Parameterization-driven Neural Surface Reconstruction for Object-oriented Editing in Neural Rendering
Baixin Xu, Jiangbei Hu, Fei Hou, Kwan-Yee Lin, Wayne Wu, Chen Qian, Ying He
TL;DR
This work tackles intuitive editing of neural implicit surfaces within neural rendering by introducing a learnable parameterization to simple parametric domains such as spheres and polycubes. It couples a bi-directional deformation between the target surface and the parametric domain with cycle and Laplacian regularization to achieve nearly bijective mappings while controlling angle distortion, and it decomposes the radiance into view-independent material and view-dependent shading for easy editing. The approach is end-to-end and integrates with existing neural rendering pipelines, enabling 3D geometry reconstruction from multi-view images and immediate texture/shading edits without re-training, plus co-parameterization and texture transfer across objects of similar geometry. Experimental results on human heads and man-made objects demonstrate high-quality parameterizations with reduced distortion and effective pixel-level editing, though reconstruction quality lags slightly behind state-of-the-art SDF-based methods in some metrics, and the shading model makes simplifying assumptions about reflectance.
Abstract
The advancements in neural rendering have increased the need for techniques that enable intuitive editing of 3D objects represented as neural implicit surfaces.
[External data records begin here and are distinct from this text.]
{"formula": "amorphous Ir65B35", "case": "melt-quenched", "xc": "DFT-PBEsol", "remark": "a learned potential made the glass", "density of states at the Fermi level [states/(eV atom)]": 0.64}
{"formula": "Mo", "sg": "Im-3m", "case": "free-standing 1.42 nm thick (100) film, 9 atomic layers", "xc": "RPBE on rescaled r2SCAN geometries", "density of states at the Fermi level [states/(eV atom)]": 0.929}
{"formula": "titanium silicide (TiSi)", "sg": "Pnma, no. 62", "case": "unsupported 1.3-nm-thick nanosheet with (100) faces, made, 16-atomic-layer slab, Ti-terminated on both sides, unrelaxed spacing of 0.86 Å to the subsurface Si layer", "xc": "PBEsol on rescaled r2SCAN geometries", "density of states at the Fermi level [states/(eV atom)]": 0.386}
{"formula": "WC", "sg": "P-6m2", "case": "free-standing 0.83 nm diameter [10-10] nanowire, 26 atoms per repeat, as W13C13", "xc": "DFT-r2SCAN", "remark": "magnetic here, unlike the bulk, perhaps spuriously; another spin state competes", "density of states at the Fermi level [states/(eV atom)]": 0.305}
{"formula": "Ti-Al compound Ti3Al", "sg": "P63/mmc, no. 194", "case": "anti-site disordering, S_LRO = 0.75, versus 1 for the ordered crystal and 0 for random site occupancy", "xc": "DFT-PBEsol", "density of states at the Fermi level [states/(eV atom)]": 0.77, "energy above the perfect crystal [eV/atom]": 0.046}
{"formula": "Rh", "sg": "Fm-3m, no. 225", "case": "unsupported 1.76-nm-thick nanosheet with (111) faces, made, 8 atomic layers thick, top surface covered by an ordered hydrogen overlayer at 8 atoms nm⁻²", "xc": "DFT-r2SCAN", "remark": "magnetic here, unlike the bulk, perhaps spuriously; functionals differ widely on its moments", "density of states at the Fermi level (per atom of the conductor) [states/(eV atom)]": 1.38}
{"formula": "tantalum carbide (TaC)", "sg": "Fm-3m, no. 225", "case": "randomly located carbon vacancy defects (V_C), concentration 24% on the carbon sublattice, 12.0 per 100 sites overall", "xc": "DFT-PBEsol", "density of states at the Fermi level [states/(eV atom)]": 0.35}
{"formula": "ruthenium silicide (RuSi)", "sg": "Pm-3m, no. 221", "case": "oxygen atoms inserted at random interstitial positions, c = 11.8/100 per lattice site", "xc": "LDA on PBEsol geometries", "remark": "many defects may have changed form on relaxing; a cell changed shape, which a film might not allow", "density of states at the Fermi level [states/(eV atom)]": 0.25}
{"formula": "Os", "sg": "P63/mmc", "case": "free-standing 0.43 nm thick (0001) film, 2 atomic layers", "xc": "RPBE on rescaled r2SCAN geometries", "density of states at the Fermi level [states/(eV atom)]": 1.11}
{"formula": "Ru", "sg": "P63/mmc, no. 194", "case": "silicon atoms randomly occupying ruthenium lattice sites, c = 12.0/100 per lattice site", "xc": "r2SCAN on PBEsol geometries", "density of states at the Fermi level [states/(eV atom)]": 0.80}
{"formula": "a-Ni2Al3", "case": "quenched from the melt", "xc": "LDA on PBEsol geometries", "remark": "a learned potential made the glass", "density of states at the Fermi level [states/(eV atom)]": 0.33, "energy above the P-3m1 crystal [eV/atom]": 0.200}
{"formula": "Au", "sg": "Fm-3m, no. 225", "case": "isolated [111] nanowire with a diameter of 1.47 nm, made, 69 atoms/cell", "xc": "RPBE on rescaled r2SCAN geometries", "density of states at the Fermi level [states/(eV atom)]": 0.370}
{"formula": "NiAl", "sg": "Pm-3m", "case": "free-standing 0.42 nm diameter [111] nanowire, 6 atoms per repeat, as Al3Ni3", "xc": "PBEsol on rescaled r2SCAN geometries", "density of states at the Fermi level [states/(eV atom)]": 0.744}
{"formula": "W", "sg": "Im-3m, no. 229", "case": "isolated [110] nanowire with a diameter of 1.04 nm, made, 24 atoms/cell", "xc": "DFT-r2SCAN", "remark": "magnetic here, unlike the bulk, perhaps spuriously", "density of states at the Fermi level [states/(eV atom)]": 0.714}
{"formula": "niobium silicide (NbSi2)", "sg": "P6222, no. 180", "case": "silicon atoms randomly occupying niobium lattice sites, concentration 37% on the niobium sublattice, 12.2 per 100 sites overall", "xc": "LDA on PBEsol geometries", "remark": "the lattice partly rebuilt itself on relaxing", "density of states at the Fermi level [states/(eV atom)]": 0.34}
{"formula": "Al-Sc compound Al3Sc", "sg": "Pm-3m, no. 221", "case": "isolated [111] nanowire with a diameter of 1.31 nm, made, 56 atoms/cell, cell formula Al42Sc14", "xc": "PBEsol on rescaled r2SCAN geometries", "density of states at the Fermi level [states/(eV atom)]": 0.387}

This paper introduces a novel neural algorithm for parameterizing neural implicit surfaces to simple parametric domains like spheres and polycubes. Our method allows users to specify the number of cubes in the parametric domain, learning a configuration that closely resembles the target 3D object's geometry. It computes bi-directional deformation between the object and the domain using a forward mapping from the object's zero level set and an inverse deformation for backward mapping. We ensure nearly bijective mapping with a cycle loss and optimize deformation smoothness. The parameterization quality, assessed by angle and area distortions, is guaranteed using a Laplacian regularizer and an optimized learned parametric domain. Our framework integrates with existing neural rendering pipelines, using multi-view images of a single object or multiple objects of similar geometries to reconstruct 3D geometry and compute texture maps automatically, eliminating the need for any prior information. We demonstrate the method's effectiveness on images of human heads and man-made objects.